Trump has been accused him of orchestrating payments to two women before the 2016 election to suppress publication of their sexual encounters with him.
The two women in the case are adult film actress Stormy Daniels and former Playboy model Karen McDougal.
The grand jury convened by Bragg that indicted Trump heard evidence about a $130,000 payment made to Daniels in the waning days of the 2016 presidential campaign. Daniels has said she was paid to keep silent about a sexual encounter she had with Trump at a Lake Tahoe hotel in 2006.
"After the arraignment, Trump's lawyers came out and made a big fuss and said, 'nothing new, nothing new.' You know, 'this is just garbage.' They were just blowing air is the most polite way I can put it because they have really nothing on the law or the facts to rely on. They did not push back," said Ross, who is also the author of, "A Right to Lie?: Presidents, Other Liars, and the First Amendment."
Trump's lawyers, Ross went on, "should be very concerned."
While falsifying business records in New York on its own is a misdemeanor punishable by no more than one year in prison, it is elevated to a felony punishable by up to four years when done to advance or conceal another crime, such as election law violations.
"One of the rockier, grayer areas of this case is whether the state of New York can rely on a federal crime that the federal government has not prosecuted in order to show that there was a crime associated with the falsehood in the business records," Ross said. "And so what I think Bragg has done well is to build a multilayered indictment, that if a court says, 'you cannot rely on the federal crimes. We also have New York State crimes.' And there should be no doubt that New York State can link the business records violations to its own crimes and does not need to prosecute those crimes if it can provide evidence of the intent to commit the crimes. The crimes do not have to be completed If the business records falsehoods were created in order to try to accomplish a crime."
Trump described the New York prosecution as election interference.
Trump faces a separate criminal probe by a county prosecutor in Georgia into whether he unlawfully tried to overturn his 2020 election defeat in the state. He also faces two U.S. Justice Department investigations led by a special counsel into attempts to overturn the 2020 election results and his handling of classified documents after leaving office.

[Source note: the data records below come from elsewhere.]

At the r2SCAN+rVV10 level, Tl2MnSnTe4 in I-42m, No. 121 shows an average on-site harmonic force constant for thallium of 19 N/m, an average on-site harmonic force constant for manganese of 74 N/m, an average on-site harmonic force constant for tin of 144 N/m and an average on-site harmonic force constant for tellurium of 76 N/m.
According to HSE06 + SOC, valence-band holes in Ag2HgGeSeS3 in Cm, No. 8 has a peak thermoelectric power factor per relaxation time at 300 K of 18 ×10¹⁰ W/(m K² s), a peak thermoelectric power factor per relaxation time at 600 K of 41 ×10¹⁰ W/(m K² s) and a peak thermoelectric power factor per relaxation time at 900 K of 57 ×10¹⁰ W/(m K² s).
At the HSE06 + SOC level, n-type conduction in calcium zirconium borate in R-3, No. 148 shows a peak thermoelectric power factor per relaxation time at 300 K of 16 ×10¹⁰ W/(m K² s), a peak thermoelectric power factor per relaxation time at 600 K of 28 ×10¹⁰ W/(m K² s) and a peak thermoelectric power factor per relaxation time at 900 K of 29 ×10¹⁰ W/(m K² s).
According to r2SCAN + SOC, n-type conduction in caesium hexafluoroarsenate in R-3, No. 148 has a Seebeck coefficient at 300 K and a carrier concentration of 1e+18 cm⁻³ of -477 μV/K, a Seebeck coefficient at 300 K and a carrier concentration of 1e+19 cm⁻³ of -282 μV/K, a Seebeck coefficient at 300 K and a carrier concentration of 1e+20 cm⁻³ of -113 μV/K and a Seebeck coefficient at 300 K and a carrier concentration of 1e+21 cm⁻³ of -27 μV/K.
According to r2SCAN + SOC, holes in TlNbOBr4 in C2 has a Seebeck coefficient at 900 K and a carrier concentration of 1e+18 cm⁻³ of 639 μV/K, a Seebeck coefficient at 900 K and a carrier concentration of 1e+19 cm⁻³ of 451 μV/K, a Seebeck coefficient at 900 K and a carrier concentration of 1e+20 cm⁻³ of 261 μV/K and a Seebeck coefficient at 900 K and a carrier concentration of 1e+21 cm⁻³ of 110 μV/K.
According to r2SCAN+rVV10, GaIrS3 in P21/m, No. 11 (600 K) has a median free path ℓ of the phonons that carry heat of 49 nm, a median speed of heat-carrying phonons of 2.5 km/s and a median lifetime of heat-carrying phonons of 16 ps.
According to r2SCAN + SOC, n-type conduction in Pt3Bi2S2 in I213, No. 199 (remark: The undoped crystal's own electrons and holes change the coefficient by 10 μV/K or more up to 10²¹ per cm³ at 300 K, up to 10²¹ at 600 K and up to 10²¹ at 900 K, and the second set's often at heavier doping and lower temperature too. Those values hang on the overlap, and on giving electrons and holes the same relaxation time. r2SCAN can close a real gap) has a Seebeck coefficient at 600 K and a carrier concentration of 1e+18 cm⁻³ of -14 μV/K, a Seebeck coefficient at 600 K and a carrier concentration of 1e+19 cm⁻³ of -14 μV/K, a Seebeck coefficient at 600 K and a carrier concentration of 1e+20 cm⁻³ of -14 μV/K and a Seebeck coefficient at 600 K and a carrier concentration of 1e+21 cm⁻³ of -9 μV/K.
According to r2SCAN+rVV10, Cs3Lu2Cl9 in R-3c, No. 167 (300 K) has a median free path ℓ of the phonons that carry heat of 11 nm, a median speed of heat-carrying phonons of 1.4 km/s and a median lifetime of heat-carrying phonons of 6.0 ps.
According to PBEsol, EuCu4P3 in P4/mmm, No. 123 has a spin-resolved λtr for the minority channel of 0.40.
According to r2SCAN + SOC, holes in HP2-SiS2 in P21/c has a Seebeck coefficient at 600 K and a carrier concentration of 1e+18 cm⁻³ of 758 μV/K, a Seebeck coefficient at 600 K and a carrier concentration of 1e+19 cm⁻³ of 559 μV/K, a Seebeck coefficient at 600 K and a carrier concentration of 1e+20 cm⁻³ of 361 μV/K and a Seebeck coefficient at 600 K and a carrier concentration of 1e+21 cm⁻³ of 167 μV/K.
At the r2SCAN level, PrRhGe3 in I4mm, No. 107 shows a ρ (I ∥ a) at 300 K of 26 μΩ cm and a resistivity parallel to c at 300 K of 28 μΩ cm.
At the r2SCAN + SOC level, electrons in LiDyS2 in R-3m shows a Seebeck coefficient at 900 K and a carrier concentration of 1e+18 cm⁻³ of -660 μV/K, a Seebeck coefficient at 900 K and a carrier concentration of 1e+19 cm⁻³ of -462 μV/K, a Seebeck coefficient at 900 K and a carrier concentration of 1e+20 cm⁻³ of -268 μV/K and a Seebeck coefficient at 900 K and a carrier concentration of 1e+21 cm⁻³ of -104 μV/K.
Calculated properties

With r²SCAN, we obtain for the (1 0 0) surface plane of AlBaPd2 (space group Pmmn) (film thickness 6.5 Å) an electronic DOS in a window of about ±0.2 eV centered on the Fermi energy of 0.474 states/eV per atom.
Calculations on AuPd4Sn (space group C2/m) with HSE06 yield an electronic DOS in a window of about ±0.2 eV centered on the Fermi energy of 0.293 states/eV per atom.
Calculations on Al2ScSi2 (space group P-3m1) with SCAN+rVV10 yield an electronic DOS in a window of about ±0.2 eV centered on the Fermi energy of 0.341 states/eV per atom.
With r²SCAN, we obtain for the (100) surface of Ba2Ag2CoO2Se2 (space group I4/mmm) (6.0 Å film) an electronic DOS in a window of about ±0.2 eV centered on the Fermi energy of 0.186 states/eV per atom, a spin polarization ratio near the Fermi energy of -58.28 % and a max. atomic spin moment ms of 2.536 μ_B.
Calculations on a (10-10) thin film of CrGeTa (slab thickness of about 12 Å, surface indexed in the ordered cell) with r²SCAN yield an electronic DOS in a window of about ±0.2 eV centered on the Fermi energy of 0.449 states/eV per atom, a spin polarization ratio near the Fermi energy of -44.55 % and a max. atomic spin moment ms of 2.642 μ_B.
Calculations on the (1 1 0) surface plane of AgAuIn (space group I4mm) (film thickness 15.2 Å) with r2SCAN+SOC yield an electronic DOS in a window of about ±0.2 eV centered on the Fermi energy of 0.286 states/eV per atom.
With r²SCAN, we obtain for the (1 1 0) surface plane of MnTa2W (space group P4/mmm) (film thickness 11.0 Å) (remark: doubtful: a missing or small moment may come from starting with too little spin, or none) an electronic DOS in a window of about ±0.2 eV centered on the Fermi energy of 0.789 states/eV per atom.
With r²SCAN, we obtain for a (110) film of Y4PtIn3 (about 10 Å thick (on the ordered crystal's own axes), with Lu for the outermost Y) an electronic DOS in a window of about ±0.2 eV centered on the Fermi energy of 0.650 states/eV per atom.
Calculations on a (110) film of Ti4RhAg (about 8 Å thick) with HISS (remark: doubtful: the cells may be in different spin or electronic states, so their differences needn't come from the stated change) yield an electronic DOS in a window of about ±0.2 eV centered on the Fermi energy of 0.629 states/eV per atom.
With r²SCAN, we obtain for the (1 0 0) surface plane of GaNi2Ti2 (space group P4/mbm) (film thickness 10.0 Å) an electronic DOS in a window of about ±0.2 eV centered on the Fermi energy of 0.954 states/eV per atom.
Calculations on the (1 1 0) surface plane of MnRhTe (space group F-43m) (film thickness 6.4 Å) with r²SCAN yield an electronic DOS in a window of about ±0.2 eV centered on the Fermi energy of 0.417 states/eV per atom, a spin polarization ratio near the Fermi energy of 73.92 % and a max. atomic spin moment ms of 4.083 μ_B.
With LDA, we obtain for the (1 0 0) surface plane of MgNiSn2 (space group Cmmm) (film thickness 9.2 Å) (remark: doubtful) an electronic DOS in a window of about ±0.2 eV centered on the Fermi energy of 0.588 states/eV per atom.
Calculations on a (001) thin film of CoCr2Te4 (approximately 12 Å thick, indexed in the ordered unit cell, with Se on the outermost Te sites) with r²SCAN yield an electronic DOS in a window of about ±0.2 eV centered on the Fermi energy of 0.383 states/eV per atom, a spin polarization ratio near the Fermi energy of 82.65 % and a max. atomic spin moment ms of 3.480 μ_B.
Calculations on the (1 1 0) surface plane of CaGaScZn (space group F-43m) (film thickness 4.9 Å) with r2SCAN+SOC yield an electronic DOS in a window of about ±0.2 eV centered on the Fermi energy of 0.658 states/eV per atom.
With BEEF-vdW, we obtain for the (11-20) surface plane of ScSe2Y (space group R3m) (film thickness 9.6 Å) an electronic DOS in a window of about ±0.2 eV centered on the Fermi energy of 0.633 states/eV per atom.
Calculations on the (010) surface of HfTiNi2 (space group P21/m) (5.9 Å film) with LDA yield an electronic DOS in a window of about ±0.2 eV centered on the Fermi energy of 1.186 states/eV per atom.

"So how do you get that kind of repeated alleged criminal? And sometimes you have to go with the narrower charge rather than the most dramatic charge," Ross said. "And Al Capone is a great example because they had documents about his tax violations and it was much harder to prove than he sent the shooters for the Valentine's Day massacre. So too, for some of the crimes in New York. This may be the opening wedge."